If you don't mind the display doing the Color Upsampling, sending 4:2:0 or 4:2:2 would be the natural choice because that means less bandwidth on the HDM cable and thus less chance of HDMI signal problems.
But it is possible to SCREW UP Color Upsampling. If the player does it right and the TV does it wrong (in some cases) you'd want the player to do it.
Since we are talking about bugs here, there's little logic to it -- little ability to predict what will happen. You can just try it and SEE if things look better with the player down the Color Upsampling.
If not, send the lower bandwidth format (fewer HDMI problems) and let the TV do the Color Upsampling.
As an added complication, not all TVs will accept all formats. The Player will sort this out during the HDMI handshake -- sending a legal signal that the TV says it can accept -- trying to stay as close as possible to what you TOLD the player to send out. And you can use the on-screen Info displays from the Player to see what's actually happening -- what's actually being sent to the TV.

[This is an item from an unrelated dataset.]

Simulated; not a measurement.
{"subject": "A step of wet etching: the Si–N bond of Si(NHSiH₃)(NH₂)₂–NH₂, attacked in water by HF with H₃O⁺, with 3 further water molecules", "context": "The cluster is a free molecule that stands for one site of silicon nitride, with no lattice to hold it. The etchant is met in acidified HF. Clusters and etchants are crossed systematically, so this needn't be a workable etch, and one step's rate isn't a film's etch rate.", "cluster_smiles": "N[Si:1](N)(N[SiH3])[NH2:2]", "etchant_smiles": "[FH:3].[OH3+]", "numbered_atoms": "1 is the centre, 2 leaves it, and 3 or an atom like it attacks. Protons on N, O, S and halogens are free to move, so the names are of the starting forms.", "total_charge": 1, "method": {"search": "A learned potential (OrbMol-v2), with a correction for the solvent that we fitted to DFT, searched at random for the complexes, intermediates and saddles, with protons passing directly or by way of the other molecules. It kept only paths on which the named etchant breaks the named bond, though a water may bind the centre too, and which leave the cluster's other bonds whole. So an attack by another of the molecules, on another bond or on a capping group may be faster. Most of that search ran on a quicker network that we taught to copy the potential, which then refined the lowest. All structures are closed shells, so no path by way of radicals, or of the solid's own electrons and holes, was searched.", "structures_and_vibrations": "B3LYP-D4 in PySCF, in a C-PCM continuum of water with SMD's radii (but at least 2 Å for metals), then converged the lowest candidates, followed each saddle downhill to both its ends by relaxations in short steps, and gave the vibrations, by differences of its forces. Its basis is def2-SVP on H to F, and def2-TZVP on heavier atoms without the main groups' f functions, with diffuse functions on N, chalcogens and halogens. Every structure, vibration and energy here is from DFT or beyond. B3LYP-D4 can misjudge two unlike saddles by 30 kJ/mol against ωB97M-V, so one that it passed over may be lower in that method.", "energies": "Final energies are single points by PySCF, in the def2-TZVPD basis with density fitting, in SMD's continuum of water at 25 °C, with SMD18's radii for Br and I and at least 2 Å for each metal. Elements past Kr have def2's scalar-relativistic core potentials, and there is no other relativity, no spin–orbit coupling and no counterpoise correction. The second continuum is C-PCM, with 1.2 times the van der Waals radii (1.32 Å for H, and at least 2.4 Å for metals) and no surface tensions. The values in a vacuum are on the same structures. There most ions with two or more negative charges don't bind their last electrons, which only the basis holds in. CCSD(T) is a composite estimate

Then there's Color Depth. SD-DVD and Blu-ray are on disc as 8b. Current UHD discs -- which use HDR-10 for their HDR -- use 10b.
So why use 12b? Where would the extra bits COME FROM? Well where they come from is ROUNDING in the video processing. As such the real difference in 12b vs 10b *SHOULD* be subtle. But now we are back to bugs. Some displays will handle 12b better than 10b -- just a characteristic of how they process video. Other displays will receive 12b and immediately strip off the low order bits turning it into 10b. For those displays, sending 12b is a waste of bandwidth.
Confused yet? Then I suggest you start with the AUTO settings for Resolution, Color Space and Color Depth then, until you have time to experiment and see if you find reason to prefer something different.